Democratic Representative James Oberstar, chairman of the House Transportation and Infrastructure Committee, has decided to defer introducing the Clean Water Restoration Act until next year due to heavy criticism from the GOP.
Oberstar’s proposed legislation would allow the Environmental Protection Agency (EPA), in conjunction with the Army Corp of Engineers, to protect and control all of the nation’s waterways, according to The Washington Times.
Currently, the EPA only monitors "navigable" waters that are large enough for ship traffic. The Clean Water Restoration Act would allow the government to regulate 20 million acres of U.S. wetlands and 59 percent of the nation’s streams that do not flow year-round, regardless of whether or not they are on private property.
The proposed bill has recently come under heavy scrutiny after reports surfaced that Oberstar would try to quietly pass the legislation through the House before the end of the year.
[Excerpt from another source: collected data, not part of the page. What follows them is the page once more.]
Calculated properties

compound  symmetry  case  method  remark  calculated band gap [eV]  measured
cubic Ba$_{2}$SnTiO$_{6}$  #225  +2% (001) biaxial strain  DFT (LDA)  -  2.36  -
rhombohedral InAlS$_{3}$  #161  +1.5% [11$\bar{2}$0]/[0001] shear strain  HSE06@PBE  -  2.32  -
Li3ZnSn  R3m  -  DFT-PBEsol  -  0.00  -
vacancy-ordered double perovskite Cs$_{2}$SnI$_{6}$  -  +0.5% (110) biaxial strain  DFT-PBE  -  0.27  -
In4AsP3  P1  Cm order with 42% unlike pairs  DFT-PBEsol  doubtful: the gap is so narrow that the bands may be crossed or inverted  0.13  -
orthorhombic RuMnSe$_{4}$  #65  -  DFT-r2SCAN  -  0.00  -
orthorhombic GeZnO$_{2}$  #31  -  PBE0@PBE  -  3.65  -
tetragonal SrZrO$_{3}$  -  +1.6% [001] uniaxial strain  GLLB-SC  -  6.68  -
cubic BaTiO3  Pm-3m  +1.2% biaxial strain in the (111) plane  PBE+U  -  1.90  unstrained BaTiO3 (Pm-3m): band gap 3.41 eV (thermal gap from high-temperature equilibrium conductivity (above 600 C), conductivity minimum vs PO2)
orthorhombic KBiHf$_{2}$O$_{6}$  #25  -1.5% [010] uniaxial strain  DFT-PBE  -  3.28  -
La4LuSc3O12  P-1  -1% uniaxial strain along [001]  DFT-HSE06  -  5.83  -
orthorhombic ordered InP$_{0.5}$As$_{0.5}$  #31  +1.5% [010]/[001] shear strain  DFT-HSE06  -  0.91  -
cubic antiperovskite Na$_{3}$OCl  -  -1% (111) biaxial strain  GW (G₀W₀@PBEsol)  -  4.17  -
InAlO3  Cc  -  PBE+D3  -  2.18  -
orthorhombic HfGeO$_{4}$  #65  -  DFT-HSE06  -  3.16  -
ordered WS$_{0.5}$Se$_{1.5}$  -  sheet, +2% in-plane uniaxial strain perpendicular to the shortest lattice vector  DFT-r2SCAN  -  1.59  -
RhPtCu6  P-6m2  +2% biaxial strain in the (10-10) plane, other dimensions held  DFT-PBE  -  0.00  -
trigonal Cd$_{2}$MgS$_{2}$Se  #156  -  MS2  -  1.39  -
monoclinic Y$_{6}$ScInN$_{8}$  #10  +0.5% (001) biaxial strain  WC  -  0.45  -
rhombohedral SrPbS$_{3}$  #160  -  DFT-PBEsol  -  0.00  -
monoclinic Ge$_{2}$SiN$_{4}$  #11  ε = +2% along [100], all other strain components zero  HSE06@PBE  -  4.02  -
ScSbSeTe2  P21/m  -  PBE+D3(BJ)  -  0.62  -
rock-salt AgBr  Fm-3m  -  PBE+D3  -  0.67  band gap 2.7 eV (indirect)
tetragonal HfCrFe$_{2}$  #123  -1.2% [001] uniaxial strain  DFT-PBE  -  0.00  -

Nearly 30 Republican Congressmen publicly criticized the bill in a letter written to Majority Leader Harry Reid and Speaker Nancy Pelosi.
"The government wants control of all water," said Senator John Barrasso (R-Wyo), quoted by Fox News. "That also means that they want control over all of our land including the private property rights of people from the Rocky Mountain west, the western caucus and the entire U.S.," he said.
Oberstar said he plans on introducing the bill in early 2010.